Thanks for the enlightment.

> My unpopular opinion is that for networking devices all the heuristics
> we may come up with are going to be a dead end.

I agree. Heuristics suck.

> We need an explicit API to allow users placing queues on cores, and
> use managed IRQs for data queues. (I'm assuming that managed IRQs will
> let us reliably map a MSI-X vector to a core :))

Yes, they allow you to do that. That will need some tweaks to theway
they work today (coming from the strict block mq semantics). You also
need to be aware that managed irqs have also strict semantics vs. CPU
hotplug. If the last CPU in the managed affinity set goes down then the
interrupt is shut down by the irq core which means that you need to
quiesce the associated queue before that happens. When the first CPU
comes online again the interrupt is reenabled, so the queue should be
able to handle it or has ensured that the device does not raise one
before it is able to do so.

Thanks,

        tglx
Thomas Gleixner Oct. 26, 2020, 10:49 p.m. UTC | #39
On Mon, Oct 26 2020 at 18:22, Nitesh Narayan Lal wrote:
> On 10/26/20 5:50 PM, Thomas Gleixner wrote:
>> But I still think that for curing that isolation stuff we want at least
>> some information from the driver. Alternative solution would be to grant
>> the allocation of interrupts and queues and have some sysfs knob to shut
>> down queues at runtime. If that shutdown results in releasing the queue
>> interrupt (via free_irq()) then the vector exhaustion problem goes away.
>
> I think this is close to what I and Marcelo were discussing earlier today
> privately.
>
> I don't think there is currently a way to control the enablement/disablement of
> interrupts from the userspace.

You cannot just disable the interrupt. You need to make sure that the
associated queue is shutdown or quiesced _before_ the interrupt is shut
down.

Thanks,

        tglx
Jacob Keller Oct. 26, 2020, 10:52 p.m. UTC | #40
On 10/26/2020 3:13 PM, Jakub Kicinski wrote:
> On Mon, 26 Oct 2020 22:50:45 +0100 Thomas Gleixner wrote:
>> On Mon, Oct 26 2020 at 14:11, Jacob Keller wrote:
>>> On 10/26/2020 1:11 PM, Thomas Gleixner wrote:  
>>>> On Mon, Oct 26 2020 at 12:21, Jacob Keller wrote:  
>>>>> Are there drivers which use more than one interrupt per queue? I know
>>>>> drivers have multiple management interrupts.. and I guess some drivers
>>>>> do combined 1 interrupt per pair of Tx/Rx..  It's also plausible to to
>>>>> have multiple queues for one interrupt .. I'm not sure how a single
>>>>> queue with multiple interrupts would work though.  
>>>>
>>>> For block there is always one interrupt per queue. Some Network drivers
>>>> seem to have seperate RX and TX interrupts per queue.  
>>> That's true when thinking of Tx and Rx as a single queue.
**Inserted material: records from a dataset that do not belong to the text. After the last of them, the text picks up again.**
Ir 1.364 8.665 10.456
Ir 4.093 8.665 10.456
Ir 1.364 0.788 12.684
Ir 4.093 0.788 12.684
Ir 6.822 0.788 12.684
Ir 9.55 0.788 12.684
Ir 0 3.151 12.684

Another way to
>>> think about it is "one rx queue" and "one tx queue" each with their own
>>> interrupt...
>>>
>>> Even if there are devices which force there to be exactly queue pairs,
>>> you could still think of them as separate entities?  
>>
>> Interesting thought.
>>
>> But as Jakub explained networking queues are fundamentally different
>> from block queues on the RX side. For block the request issued on queue
>> X will raise the complete interrupt on queue X.
>>
>> For networking the TX side will raise the TX interrupt on the queue on
>> which the packet was queued obviously or should I say hopefully. :)
>>
>> But incoming packets will be directed to some receive queue based on a
>> hash or whatever crystallball logic the firmware decided to implement.
>>
>> Which makes this not really suitable for the managed interrupt and
>> spreading approach which is used by block-mq. Hrm...
>>
>> But I still think that for curing that isolation stuff we want at least
>> some information from the driver. Alternative solution would be to grant
>> the allocation of interrupts and queues and have some sysfs knob to shut
>> down queues at runtime. If that shutdown results in releasing the queue
>> interrupt (via free_irq()) then the vector exhaustion problem goes away.
>>
>> Needs more thought and information (for network oblivious folks like
>> me).
> 
> One piece of information that may be useful is that even tho the RX
> packets may be spread semi-randomly the user space can still control
> which queues are included in the mechanism. There is an indirection
> table in the HW which allows to weigh queues differently, or exclude
> selected queues from the spreading. Other mechanisms exist to filter
> flows onto specific queues.
> 
> IOW just because a core has an queue/interrupt does not mean that
> interrupt will ever fire, provided its excluded from RSS.
> 
> Another piece is that by default we suggest drivers allocate 8 RX
> queues, and online_cpus TX queues. The number of queues can be
> independently controlled via ethtool -L. Drivers which can't support
> separate queues will default to online_cpus queue pairs, and let
> ethtool -L only set the "combined" parameter.
> 

I know the Intel drivers usually have defaulted to trying to maintain
queue pairs. I do not believe this is technically a HW restriction, but
it is heavily built into the way the drivers work today.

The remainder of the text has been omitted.